Sports Marketing Lessons from Your Favorite Holiday Characters
The holidays are the perfect reason to act like a kid again, and reruns of your favorite childhood holiday classics make it easy. For marketers, we bring you additional excuses to gather up the kids and watch Rudolph, Frosty, The Peanuts gang and the Grinch this season. Watch for the underlying subliminal messages in each, and we guarantee that you’ll see the cornerstones of marketing in between the singing and dancing. Here’s what your favorite characters taught us about keeping it merry and marketing well for the New Year.
Light the Sky
In the same way that the misfit reindeer and his shining nose saved Christmas, your message should be as steady and bright as the light that led Santa through the fog – only, you know, your fog for a marketer is the clutter from information overload on the Internet.

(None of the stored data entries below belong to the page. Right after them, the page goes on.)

Computed values

CaSeO4 (Cmce), at 300 K by DFT-r2SCAN => cutoff frequency for 50% of the phonon heat transport 61 cm-1, cutoff frequency for 90% of the phonon heat transport 172 cm-1
La2ZnPtO6 (P2_1/c, monoclinic), at 300 K by DFT-r2SCAN => cutoff frequency for 50% of the phonon heat transport 53 cm-1, cutoff frequency for 90% of the phonon heat transport 151 cm-1
Mn3CrO6 (R-3, rhombohedral), at 300 K by r²SCAN+U => cutoff frequency for 50% of the phonon heat transport 70 cm-1, cutoff frequency for 90% of the phonon heat transport 208 cm-1
BaCuFeF7 (Cc), at 300 K by r²SCAN+U => cutoff frequency for 50% of the phonon heat transport 39 cm-1, cutoff frequency for 90% of the phonon heat transport 130 cm-1
SrLaAl3O7 (Cmm2, orthorhombic), at 600 K by DFT-r2SCAN => cutoff frequency for 50% of the phonon heat transport 62 cm-1, cutoff frequency for 90% of the phonon heat transport 413 cm-1
AgMnIn4S8 (R3m, rhombohedral), at 600 K by DFT-r2SCAN => cutoff frequency for 50% of the phonon heat transport 28 cm-1, cutoff frequency for 90% of the phonon heat transport 102 cm-1
trirutile Cr2TeO6, at 300 K by r²SCAN+U => cutoff frequency for 50% of the phonon heat transport 100 cm-1, cutoff frequency for 90% of the phonon heat transport 242 cm-1
Mn2Pt2O7 (Fd-3m, cubic), at 600 K by r²SCAN+U => cutoff frequency for 50% of the phonon heat transport 75 cm-1, cutoff frequency for 90% of the phonon heat transport 247 cm-1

Just like that sleigh of toys, your campaign won’t get off the ground unless your message is steady, bright and accurate when comes to supporting your main objective. As Inc. explained, a good checklist is to be frequent and relevant on all channels in order to ensure consistent branding. In addition, be persistent in nailing down a niche for your brand to further support your attempt at standing out.
Ask the Right Questions
Quora really is a diamond in the rough for marketers (as only few have truly tapped into its powers) which is exactly how Lucy feels about her piano-playing crush Schroeder in “A Charlie Brown Christmas.” She uses questions to engage him in conversation, but he barely ever looks up from the keys. Why? Because she’s not asking the right questions.
The same goes for marketers when working to release the power of Quora as a way to position their clients as thought-leaders. While it’s important to answer questions on Quora, it’s also crucial to ask the right questions on Quora to generate good responses and to gain respect on the network.

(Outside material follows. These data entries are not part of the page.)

* Ti₄IrNi₃ (R3̄m, no. 166), -1.6% biaxial strain in the (0001) plane: SOGGA density of states within about 0.2 eV of the Fermi level 1.151 states/eV per atom, energy relative to the unstrained cell 6.452 meV/atom, mean in-plane stress, positive in tension -4.685 GPa
* HfSnS₂Se₂ (Cm, no. 8): vdW-DF density of states within about 0.2 eV of the Fermi level 0.170 states/eV per atom
* PdGa₆ (P4/mmm, no. 123): LDA+SOC density of states within about 0.2 eV of the Fermi level 0.328 states/eV per atom
* Sc₄PtAu₂Ga (R3̄m, no. 166), on the lattice of Sc4PtCu2Ga: TM density of states within about 0.2 eV of the Fermi level 0.658 states/eV per atom
* B₄N₂PBi (Cm, no. 8): DFT (r2SCAN) density of states within about 0.2 eV of the Fermi level 0.246 states/eV per atom
* Co₇Sn (Fm3̄m, no. 225): DFT-PBEsol density of states within about 0.2 eV of the Fermi level 1.308 states/eV per atom, spin polarisation near the Fermi level -67.17 %, largest spin moment on one atom 1.677 μB, magnetocrystalline anisotropy (positive for an easy axis) 0.000 meV/atom, magnetocrystalline anisotropy per volume (positive for an easy axis) 0.000 MJ/m³, orbital moment of the most magnetic element 0.073 μB
* Ti₂Ni₃Si₄ (P3̄m1, no. 164): DFT (r2SCAN) density of states within about 0.2 eV of the Fermi level 0.397 states/eV per atom
* Ti₃CoS₆ (R3̄, no. 148): DFT (r2SCAN) density of states within about 0.2 eV of the Fermi level 0.529 states/eV per atom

As the founder Hod Fleishman of the driver technology company GreenRoad put it, “For a business or a business leader, having the knowledge of which are the key questions driving his/her business provides a great advantage.”

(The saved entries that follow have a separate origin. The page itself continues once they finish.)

Calculated properties

[DFT-HSE06] SnSb₂Se₂Te₂ in R3m, 2D slab, 1 monolayer: calculated Eg = 0.59 eV
[DFT-PBEsol] ZrMoP in P6̄2m, (101̄0) slab, 17.9 Å slab: calculated Eg = 0.00 eV
[HSE06+D3(BJ)] Bi₂Sb₂Se₃Te₃ in Pm, 2D slab, 2-layer: calculated Eg = 0.57 eV
[rVV10] rutile-type SiO₂, (110) slab, 5.9 Å slab: calculated Eg = 4.06 eV [experiment: bulk SiO2 (P42/mnm): optical gap = 8.75 eV (single crystal, 290 K, optical absorption threshold)]
[DFT (LDA)] BN in P-6m2: calculated Eg = 4.19 eV [experiment: optical gap = 6.04 eV (deep-UV cryogenic micro-photoluminescence of the exciton)]
[HSE06@PBE] GaN, (101̄0) slab, 8.3 Å slab: calculated Eg = 2.86 eV [experiment: bulk GaN (2H, P63mc): band gap = 3.4 eV]
[DFT (LDA)] CsPbBr₃ in I4/mcm, (100) slab, 15.9 Å slab: calculated Eg = 1.94 eV
[DFT (LDA)] beta-Si₃N₄ in P6₃/m: calculated Eg = 3.99 eV [experiment: Si3N4 (amorphous): band gap = 5.0 eV (stoichiometric)]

In other words, ask and you shall receive a large following.
Maintain a Good Figure
If you’re a fan of Frosty the Snowman, you remember how important it was that the dancing ball of snow and the evil magician kept their image. Frosty was worried about melting the whole time and that skinny magic man just couldn’t go through life without that damn top hat. What’s the point to this, you wonder? Visual assets. Follow me for a second.
In the Digital Age, most people want to sit in front of their computers, mouth-open and drooling g scrolling through pictures or surfing videos. That’s why image, literally, is everything.
Investing your time in platforms that focus on visual content like Instagram, Pinterest and YouTube will allow you to share richer content that is more likely to be shared, furthering your messaging.
If You Can’t Beat ‘em, Join ‘em
The Grinch couldn’t stop the holiday spirit of Whoville and marketers shouldn’t stop try and stop the power of breaking news. Especially when it comes to social media content, even though you may have an editorial calendar in place, it’s important to use it as a guideline only, avoid scheduling too many messages and leave some placeholders for messages on the fly so that you can give your messaging longer legs to travel by riding the wave of trending topics. Look for popular chatter that day using tools like Topsy, and take advantage of the opportunity to join a larger conversation and gain new followers.
It’s crazy to think that the technology we discussed wasn’t even around when these shows first aired. It’s a good thing since these movies probably wouldn’t exist. Think about it. If Rudolph ordered a normal nose on eBay, Frosty had a GPS to get to the North Pole faster, Charlie Brown got the funds for a better tree via Kickstarter and the Grinch had Facebook to make friends with Whoville as a child, our favorite holiday shows wouldn’t exist. It just goes to show though that while the tools and tactics change, marketing still plays the same important role with the same marketing mission: make the message consistent and make it stand out.